Rob Tarule’s book, The Artisan of Ipswich, has a full account of the woodworking trades in seventeenth-century New England – highly recommended.
Pick of Our Picks
The settle that is the pick of our picks this month also stood in a pub where beer was delivered in barrels in the way John describes. It could have stood in a farmhouse, but the history of use written on its seat suggests a public house rather than a private one: the three distinct indentations evenly spaced along it must have been made by more pairs of tired (and perhaps slightly drunken) buttocks than one could reasonably expect in one family.
The settle might well have been made in Westmoreland, a bleak, windswept county in the north west of England – certainly those turnings occur on other Westmoreland pieces, and there’s nothing in the carvings to contradict the idea. What is unusual about it, and we think unique, is the fact that the top row of panels folds down on snipe hinges. We’ve never heard of a settle with this feature – have any of you? We think of it as the settle’s winter and summer configurations.
Imagine a long, low pub with thick stone walls, small windows and a roof of stone slabs. In winter, the settle stands full height, at right angles to the fire and with its back to the door, keeping the warmth in and the drafts out. Here dusk falls in mid-afternoon and the evenings are long.

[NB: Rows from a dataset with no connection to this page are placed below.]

Relaxed structures: HfZrSSe3

Sheets with different numbers of (100) layers were taken from layered HfZrSSe3, stacked as in the bulk. Indices refer to the conventional cell of the ordered crystal (Cm). Each sheet stands free in vacuum, and its atoms and in-plane lattice relaxed.

HfZrSSe3 (Cm), relaxed in rev-vdW-DF2 (Quantum ESPRESSO):
{"group": "Cm", "cell": {"a": 13.845, "b": 3.729, "c": 6.452, "beta": 117.77}, "sites": [["Hf", "2a", 0.4968, 0.5, 0.994], ["S", "2a", 0.383, 0, 0.7199], ["Se", "2a", 0.128, 0.5, 0.2948], ["Se", "2a", 0.1288, 0, 0.7953], ["Se", "2a", 0.3667, 0.5, 0.1971], ["Zr", "2a", 0.4967, 0, 0.4989]]}

A sheet of HfZrSSe3 (Cm), 1 layer, relaxed in r2SCAN+D3(BJ) (VASP):
6
Lattice="6.4771 0 0 0 3.7418 0 0 0 16.2167" pbc="T T F"
Se 2.133 0 6.521
S 5.426 1.871 6.73
Hf 6.46 0 8.097
Zr 3.25 1.871 8.098
Se 4.327 0 9.692
Se 1.073 1.871 9.676

A sheet of HfZrSSe3 (Cm), 1 layer, relaxed in rev-vdW-DF2 (Quantum ESPRESSO):
6
Lattice="6.4616 0 0 0 3.7368 0 0 0 16.2167" pbc="T T F"
Se 2.135 0 6.503
S 5.408 1.868 6.714
Hf 6.446 0 8.094
Zr 3.243 1.868 8.097
Se 4.309 0 9.709
Se 1.075 1.868 9.698

A sheet of HfZrSSe3 (Cm), 2 layers, relaxed in r2SCAN+D3(BJ) (VASP):
12
Lattice="6.4705 0 0 0 3.7376 0 0 0 22.3108" pbc="T T F"
Se 2.132 0 6.488
S 5.428 1.869 6.702
Hf 6.458 0 8.072
Zr 3.251 1.869 8.064
Se 4.322 0 9.659
Se 1.081 1.869 9.65
Se 5.368 1.869 12.653
S 2.181 0 12.845
Zr 0.011 0 14.224
Hf 3.214 1.869 14.218
Se 4.302 0 15.798
Se 1.088 1.869 15.819

A sheet of HfZrSSe3 (Cm), 2 layers, relaxed in rev-vdW-DF2 (Quantum ESPRESSO):
12
Lattice="6.4562 0 0 0 3.7329 0 0 0 22.3108" pbc="T T F"
Se 2.139 0 6.474
S 5.415 1.866 6.691
Hf 6.451 0 8.074
Zr 3.249 1.866 8.07
Se 4.31 0 9.685
Se 1.089 1.866 9.681
Se 5.357 1.866 12.625
S 2.166 0 12.819
Zr 0.006 0 14.216
Hf 3.201 1.866 14.212
Se 4.293 0 15.815
Se 1.073 1.866 15.832

A sheet of HfZrSSe3 (Cm), 3 layers, relaxed in r2SCAN+D3(BJ) (VASP):
18
Lattice="6.4687 0 0 0 3.7363 0 0 0 28.4049" pbc="T T F"
Se 2.133 0 6.463
S 5.429 1.868 6.678
Hf 6.459 0 8.047
Zr 3.252 1.868 8.041
Se 4.323 0 9.635
Se 1.082 1.868 9.627
Se 5.36 1.868 12.622
S 2.181 0 12.82
Zr 0.009 0 14.191
Hf 3.211 1.868 14.195
Se 4.304 0 15.772
Se 1.08 1.868 15.786
Se 2.138 0 18.769
S 5.421 1.868 18.962
Hf 6.454 0 20.335
Zr 3.252 1.868 20.341
Se 4.329 0 21.937
Se 1.073 1.868 21.915

A sheet of HfZrSSe3 (Cm), 3 layers, relaxed in rev-vdW-DF2 (Quantum ESPRESSO):
18
Lattice="6.4544 0 0 0 3.7314 0 0 0 28.4049" pbc="T T F"
Se 2.138 0 6.453
S 5.414 1.866 6.67
Zr 3.249 1.866 8.049
Hf 6.45 0 8.054
Se 4.309 0 9.665
Se 1.089 1.866 9.662
Se 5.349 1.866 12.597
S 2.164 0 12.796
Zr 0.003 0 14.189
Hf 3.198 1.866 14.189
Se 4.293 0 15.795
Se 1.064 1.866 15.806
Se 2.143 0 18.74
S 5.406 1.866 18.934
Hf 6.443 0 20.326
Zr 3.248 1.866 20.333
Se 4.315 0 21.948
Se 1.078 1.866 21.931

Three old villagers are sitting silently on the settle – no need to talk – contentedly letting the evening drift past.
In summer, the days are long and the evenings short. The pub’s door is open, the top of the settle is hinged down and the pub is as full of light and fresh air as it ever is – which, by today’s standards, is not much.
The old-timers on the settle prefer the winter: it’s more familiar.